Each time I give her a ring, she always asks me what I’ve been cooking for the blog. I usually end up explaining how I took something traditional and gave it a healthier twist with unusual ingredients. She’s my biggest fan, but my Mom is a purist through and through. I can almost hear her say…

“You didn’t use bulgur in your tabbouleh? Hmm. You like quinoa? What’s wrong with bulgur?”

I love her dearly.

So, there is nothing wrong with bulgur. Nutritionally, bulgur and quinoa are more similar than you’d think, although quinoa is a better source of minerals, aminos and it’s gluten-free. Changing things up a bit is just in my nature and yes, I do like quinoa. It soaks up the dressing and the flavors of the vegetables and makes this tabbouleh one of my favorites.

I gave my Mom a call today. I mentioned nothing of this crazy quinoa tabbouleh.

Red Quinoa Tabbouleh

1 cup red quinoa, rinsed
1 cup water
1 pint grape tomatoes, diced
1/2 medium red onion, finely diced
1/2 seedless cucumber, finely diced
1/2 red pepper, finely diced
1 bunch fresh parsley, finely chopped
1/2 bunch fresh mint, finely chopped or 2 tablespoons dried mint
juice of one lemon (about 1/4 cup)
1/4 cup extra virgin olive oil
1 1/4 teaspoon fine sea salt
1/2 teaspoon freshly ground black pepper
1/4 teaspoon ground cumin

In a medium saucepan, combine the rinsed quinoa and the water and bring to a boil. Reduce to simmer for about 15 minutes.
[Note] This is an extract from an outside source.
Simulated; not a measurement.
{"formula": "CsMgUBr6", "space_group": "P-31c", "property": "magnetic ground state among collinear orders", "method": {"name": "r²SCAN+U (U = 1 eV on uranium)", "program": "dft", "known_error": "On oxides and halides of Ce and uranium we have tested it on only two measured magnets, which are too few to give its error."}, "notes": ["The moments are spins alone, and a site's is that within a sphere whose radius is about 0.4 of its atom's shortest bond.", "The values with spin–orbit coupling rest on a further run, with no atom moved and the spins started along c. All the others leave it out. A small change in an actinide's spin doesn't show that the coupling matters little.", "The moments on uranium are the spins alone, without the orbital moment, which opposes the spin and is usually as large or larger. The real moments on uranium, and their order, may be quite different, or they may vanish.", "In our tests on UO₂, CeO₂ and CeF₃, the gap in r²SCAN+U was about 1 to 3 eV too narrow (against the measured gaps in Chen and Kaltsoyannis, J. Phys. Chem. C 126, 11426, 2022; Lukens et al., Chemical Science, 2023; and Itoh et al., Journal of Luminescence, 2009).", "With spin–orbit coupling a gap in r²SCAN+U is usually too narrow, so it needn't be nearer the real one than the gap without."], "caution": "Some of these results are doubtful; see the notes after them.", "structure": {"cell": {"a": 7.302, "c": 16.185}, "sites": [["Cs", "2b", 0, 0, 0], ["Mg", "2c", "1/3", "2/3", 0.25], ["U", "2d", "2/3", "1/3", 0.25], ["Br", "12i", 0.0239, 0.3811, 0.1513]], "relaxed_in": "r²SCAN+U (U = 1 eV on uranium)", "starting_structure": "a calculated one from the Alexandria database"}, "values": {"magnetic_order": "ferromagnetic", "kind_of_order_is_decided_in_this_method": false, "net_moment_μB_per_formula_unit": 3.0, "magnetisation_T": 0.094, "site_moments_μB": {"U": 2.79}, "with_spin_orbit": {"sizes_of_spin_moments_μB": {"U": 2.68}, "net_spin_moment_μB_per_formula_unit": 2.9}, "without_it_on_the_same_k_points": {"sizes_of_spin_moments_μB": {"U": 2.79}, "net_spin_moment_μB_per_formula_unit": 3.0}, "list_of_orders": [{"order": "spins opposed in none of the U–U pairs at 7.30 Å and half at 9.13 Å", "energy_meV_per_magnetic_atom": 0.0}, {"order": "parallel spins", "energy_meV_per_magnetic_atom": 0}, {"order": "spins opposed in none of the U–U pairs at 7.30 Å and all at 9.13 Å", "energy_meV_per_magnetic_atom": 0.0}, {"order": "spins opposed in 2/3 of the U–U pairs at 7.30 Å and half at 9.13 Å", "energy_meV_per_magnetic_atom": 0.1}]}, "ground_state": {"method": "r²SCAN+U", "program": "dft", "energy_above_hull_meV_per_atom": 40}, "notes_on_the_results": {"notes": ["By their coarse meshes of k-points, the list's energies can be several meV off.", "The magnetic order is undecided, since the lowest states are too close to rank with confidence. One of them has opposed spins and no net moment, and the values are for another. The spins lie 7.3 Å or more apart and hardly couple, so they would be paramagnetic at all but the lowest temperatures.", "This is the lowest state found from seven collinear starts. The list's distances and energies, per U, are from rougher runs with fewer k-points, on the structure relaxed from parallel spins. In the rougher runs, an opposed order at +0.2 meV per U has a gap in r²SCAN+U that is 0.08 eV wider than parallel spins'. The list leaves out further states, from +0.2 up.", "The electrons with a U may settle in several states, and this is the lowest that a search found in this cell."]}}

Set aside to cool while you chop your vegetables.

Combine the vegetables and the quinoa in a large bowl.

In a measuring cup or small bowl, whisk together the lemon juice, olive oil, salt, pepper and cumin. Pour the dressing over the salad and toss to coat. Refrigerate for at least one hour before serving.
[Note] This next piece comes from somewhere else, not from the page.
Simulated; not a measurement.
{"material": "amorphous Al₄₄Y₂₃Hf₁₉Ti₁₄ oxide", "family": "amorphous high-κ oxides", "design": {"base": "Al", "second": "Hf", "second_percent": 19, "third": "Y", "third_percent": 23, "fourth": "Ti", "fourth_percent": 14, "nitrogen": 0}, "nominal_atomic_percent": {"Al": 16.51, "Hf": 7.13, "O": 62.48, "Ti": 5.25, "Y": 8.63}, "method": "One cell of this glass, which learned potentials quenched from the melt and DFT then relaxed. One cell's values scatter about the glass's. Springs kept the hot anions from pairing. So fast a quench leaves more disorder than a real glass has, and the composition may really crystallise or unmix. VASP then calculated the cells in r²SCAN+rVV10 at one k-point, without spin. A learned potential proposes how the ions follow a strain or a field, and directions in which it slides are pinned. That can leave one cell's modulus a fifth too high. The moduli are Voigt's averages, an upper bound. Neighbours are counted within 1.32 times the cation's usual distance to its three nearest anions, and their means are over the cations. The mean bond length averages each kind of bond's median. The formation energy is from the elements' crystals and molecules, with no correction. The electrons' responses are plain r²SCAN's. The spectrum is of independent electrons on a finer mesh, with the empty bands raised by HSE06's shift. Tauc's line is fitted where α is 30,000 to 200,000 per cm, and no gap is given where it ends well below the cells' lowest transitions. The index is at 633 nm, from ε∞ in a finite field, with that spectrum's dispersion.", "check_against_measurements": {"summary": "Against measurements on dense films and bulk glasses of oxides and oxynitrides, this method's mean error, and its root-mean-square error in a change, were: density 1% low and 5% (45 cases); Young's modulus 18% low and 21% (29 cases); index 1% high and 3% (34 cases); dielectric constant κ 3% low and 37% (76 cases); Tauc gap 13% low and 23% (31 cases, and 1 with no value). Over amorphous materials of all sorts, they were 1% high and 2% for 50 bond lengths, and 1% high and 13% for 53 coordination numbers. No formation energy or thermal conductivity was compared.", "properties": {"density": {"bar": "met", "least_change_taken_as_resolved": "12%"}, "Young's modulus": {"bar": "missed, with an error in a change of 21% (23% among films), against a bar of 11% and 64% for predicting no change", "least_change_taken_as_resolved": "26%"}, "refractive index": {"bar": "missed, with an error in a change of 4.1% among films, against a bar of 3.5% and 19% for predicting no change", "least_change_taken_as_resolved": "7%"}, "dielectric constant κ": {"bar": "missed, with an error in a change of 37% (45% among films), against a bar of 15% and 90% for predicting no change", "least_change_taken_as_resolved": "57%"}, "Tauc gap": {"bar": "missed, with an error in a change of 23%, against a bar of 9% and 39% for predicting no change", "least_change_taken_as_resolved": "26%"}, "mean bond length": {"bar": "missed, with an error in a change of 2.7% among films, against a bar of 2% and 22% for predicting no change", "least_change_taken_as_resolved": "4%"}, "mean coordination number": {"bar": "missed, with an error in a change of 13% (15% among films), against a bar of 10% and 69% for predicting no change", "least_change_taken_as_resolved": "17%"}}}, "atoms_in_the_cell": {"Al": 17, "Hf": 7, "O": 63, "Ti": 5, "Y": 9}, "density_g_per_cm3": 5.137, "youngs_modulus_gpa": 139.815, "mean_coordination": 5.5, "mean_bond_length_angstrom": 2.02, "formation_energy_ev_per_atom": -3.502, "bulk_modulus_gpa": 106.06, "shear_modulus_gpa": 54.603, "failures": [], "structure_from_the_learned_potential": {"cubic_cell_side_angstrom": 10.69, "positions_angstrom": {"Al": [[0.643, 7.898, 1.036], [3.551, 8.188, 7.754], [8.176, 7.604, 0.996], [2.643, 1.392, 1.344], [9.155, 2.271, 9.292], [10.426, 4.646, 8.31], [4.539, 10.315, 1.718], [4.733, 7.858, 3.135], [9.079, 9.076, 7.057], [6.516, 5.154, 2.318], [3.748, 5.284, 3.491], [0.605, 10.362, 3.184], [9.916, 6.742, 5.865], [9.565, 1.778, 4.428], [5.558, 4.983, 7.697], [10.129, 10.227, 9.916], [9.274, 5.203, 0.458]], "Hf": [[3.569, 0.222, 9.07], [7.751, 6.668, 8.734], [1.66, 7.998, 4.677], [10.36, 2.423, 1.263], [0.776, 8.151, 8.243], [2.443, 5.556, 7.456], [6.123, 7.804, 6.152]], "O": [[1.993, 6.737, 0.959], [0.047, 8.455, 6.262], [2.315, 1.74, 8.407], [4.32, 8.846, 6.286], [7.0, 7.62, 10.328], [6.849, 0.322, 3.13], [1.081, 0.965, 2.083], [4.087, 1.332, 2.334], [6.989, 5.93, 6.891], [9.714, 3.132, 7.92], [9.285, 5.031, 5.611], [6.985, 4.694, 3.967], [6.142, 7.665, 4.188], [4.268, 9.673, 3.564], [9.427, 7.758, 8.32], [8.783, 10.618, 6.207], [8.815, 3.405, 10.688], [6.164, 3.548, 6.743], [8.447, 7.817, 5.718], [1.463, 10.003, 4.676], [7.837, 5.838, 1.408], [4.65, 8.513, 1.473], [4.589, 6.538, 7.394], [6.012, 0.106, 0.67], [5.279, 0.462, 8.118], [9.688, 0.169, 3.68], [2.278, 4.437, 5.829], [8.651, 1.384, 1.462], [8.053, 2.478, 5.113], [2.267, 7.428, 6.561], [6.346, 5.032, 9.281], [6.364, 9.886, 5.688], [2.488, 7.122, 8.961], [3.908, 4.119, 8.002], [9.258, 5.477, 9.372], [1.911, 2.804, 0.522], [4.315, 2.184, 9.985], [8.548, 9.82, 10.555], [4.965, 6.034, 2.333], [3.458, 4.801, 10.671], [7.198, 8.541, 7.781], [0.091, 4.509, 1.077], [0.81, 8.716, 2.583], [2.234, 4.629, 2.818], [0.298, 2.149, 5.4], [4.485, 8.832, 9.216], [4.443, 3.873, 4.218], [0.336, 6.541, 4.464], [3.203, 10.663, 0.399], [1.409, 4.425, 8.905], [6.2, 3.609, 1.572], [5.381, 1.434, 5.231], [9.989, 2.986, 3.155], [7.607, 1.503, 8.98], [10.324, 10.054, 8.172], [0.298, 6.008, 7.29], [8.039, 8.823, 2.198], [3.319, 6.999, 3.951], [2.299, 9.625, 8.002], [0.62, 8.953, 10.295], [9.83, 7.019, 0.76], [10.37, 1.274, 10.131], [3.138, 0.764, 5.996]], "Ti": [[1.942, 4.88, 1.036], [7.619, 4.281, 5.552], [7.682, 10.618, 1.529], [4.516, 10.425, 5.257], [2.895, 3.185, 9.476]], "Y": [[5.854, 2.316, 3.286], [8.0, 9.478, 4.288], [7.032, 1.194, 6.744], [3.896, 2.834, 6.066], [6.38, 3.011, 10.251], [6.564, 9.81, 9.432], [1.004, 0.477, 6.593], [4.095, 7.049, 10.659], [0.546, 4.258, 4.486]]}}, "structure_relaxed_by_dft": {"cubic_cell_side_angstrom": 10.668, "positions_angstrom": {"Al": [[0.663, 7.877, 1.039], [3.54, 8.172, 7.734], [8.172, 7.614, 0.979], [2.644, 1.391, 1.346], [9.131, 2.247, 9.281], [10.396, 4.63, 8.289], [4.534, 10.289, 1.722], [4.711, 7.835, 3.124], [9.061, 9.055, 7.044], [6.509, 5.16, 2.311], [3.737, 5.269, 3.5], [0.607, 10.352, 3.184], [9.892, 6.726, 5.855], [9.541, 1.782, 4.417], [5.545, 4.971, 7.684], [10.113, 10.192, 9.904], [9.26, 5.2, 0.454]], "Hf": [[3.564, 0.214, 9.052], [7.726, 6.659, 8.711], [1.643, 7.995, 4.666], [10.344, 2.43, 1.259], [0.782, 8.127, 8.226], [2.438, 5.545, 7.433], [6.103, 7.786, 6.134]], "O": [[2.011, 6.724, 0.963], [0.049, 8.434, 6.243], [2.295, 1.732, 8.384], [4.3, 8.825, 6.267], [6.97, 7.608, 10.308], [6.815, 0.309, 3.125], [1.082, 0.975, 2.087], [4.091, 1.33, 2.333], [6.976, 5.91, 6.877], [9.672, 3.118, 7.905], [9.265, 5.014, 5.622], [6.982, 4.711, 3.959], [6.119, 7.64, 4.176], [4.245, 9.639, 3.554], [9.411, 7.733, 8.298], [8.774, 10.605, 6.197], [8.803, 3.401, 10.659], [6.154, 3.539, 6.737], [8.423, 7.798, 5.713], [1.454, 9.997, 4.679], [7.828, 5.84, 1.399], [4.645, 8.489, 1.463], [4.59, 6.528, 7.354], [5.995, 0.1, 0.665], [5.262, 0.464, 8.078], [9.661, 0.179, 3.659], [2.288, 4.438, 5.794], [8.612, 1.397, 1.448], [8.015, 2.468, 5.074], [2.259, 7.416, 6.552], [6.313, 5.039, 9.277], [6.343, 9.861, 5.677], [2.496, 7.097, 8.942], [3.905, 4.12, 7.984], [9.232, 5.467, 9.344], [1.908, 2.789, 0.511], [4.299, 2.158, 9.956], [8.541, 9.763, 10.552], [4.944, 6.02, 2.328], [3.46, 4.782, 10.638], [7.184, 8.522, 7.765], [0.1, 4.506, 1.066], [0.817, 8.703, 2.585], [2.238, 4.606, 2.813], [0.298, 2.158, 5.383], [4.48, 8.823, 9.187], [4.452, 3.866, 4.223], [0.328, 6.528, 4.45], [3.194, 10.638, 0.402], [1.4, 4.403, 8.877], [6.19, 3.609, 1.576], [5.366, 1.425, 5.223], [9.956, 2.986, 3.144], [7.586, 1.468, 8.974], [10.295, 10.03, 8.16], [0.303, 5.99, 7.27], [8.015, 8.803, 2.206], [3.303, 6.979, 3.954], [2.289, 9.605, 7.982], [0.638, 8.93, 10.277], [9.824, 7.01, 0.752], [10.352, 1.257, 10.122], [3.122, 0.763, 5.99]], "Ti": [[1.953, 4.873, 1.032], [7.601, 4.275, 5.545], [7.664, 10.601, 1.535], [4.492, 10.404, 5.247], [2.88, 3.172, 9.452]], "Y": [[5.868, 2.322, 3.302], [7.98, 9.459, 4.281], [7.017, 1.191, 6.73], [3.881, 2.814, 6.064], [6.357, 3.002, 10.241], [6.562, 9.802, 9.41], [0.986, 0.489, 6.598], [4.133, 7.016, 10.623], [0.549, 4.259, 4.462]]}}, "run_times": ["melt and quench on the learned potential PET-MAD-S 1.6 (with VASP's single points, to correct its pressure), 6 runs (99 to 104 atoms): 4,657 to 6,939 s each on 4 vCPUs (AMD EPYC).", "r²SCAN+rVV10 relaxation in VASP, 6 runs (99 to 104 atoms): 278 to 752 s each on 16 vCPUs (AMD EPYC).", "r²SCAN response to a field in VASP, 4 runs (99 to 104 atoms): 828 to 2,188 s each on 16 vCPUs (AMD EPYC, Intel Xeon).", "r²SCAN+rVV10 force constants in VASP, 4 runs (99 to 104 atoms): 755 to 1,021 s each on 16 vCPUs (AMD EPYC, Intel Xeon).", "r²SCAN+rVV10 elastic constants in VASP, 6 runs (99 to 104 atoms): 780 to 1,840 s each on 16 vCPUs (AMD EPYC, Intel Xeon).", "HSE06 levels in VASP, 4 runs (99 to 104 atoms): 173 to 310 s each on 16 vCPUs (Intel Xeon).", "r²SCAN optical spectrum in VASP, 4 runs (99 to 104 atoms): 532 to 766 s each on 16 vCPUs (AMD EPYC)."]}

This Red Quinoa Tabbouleh may be the most delicious tabbouleh recipe I've made! It packs up perfectly for lunch or makes a great side-dish! | @tasteLUVnourish

    Notes:

  • I love red quinoa because it is a bit nuttier and a bit less bitter than white. No matter which quinoa you use, always give it a rinse before using. Rinsing removes saponins that give it that bitter flavor. Once you rinse, you’ll never taste it.
  • I rarely ever use dried herbs. I just prefer fresh because I love the brightness they bring. That said…my family prefers dried mint in this recipe. I think the flavor of the dried mint is a bit milder. Personally, I love the fresh mint best!
  • This salad is so versatile. Use whatever you’ve got in the fridge or in your garden. Just chop finely by hand. It’s a labor of love…but worth it. You’re able to control the dice by hand and you eliminate the chance you’ll end up with a bowl of mush if you use a processor.
  • Serve this as a side dish or pack it up for a great lunch.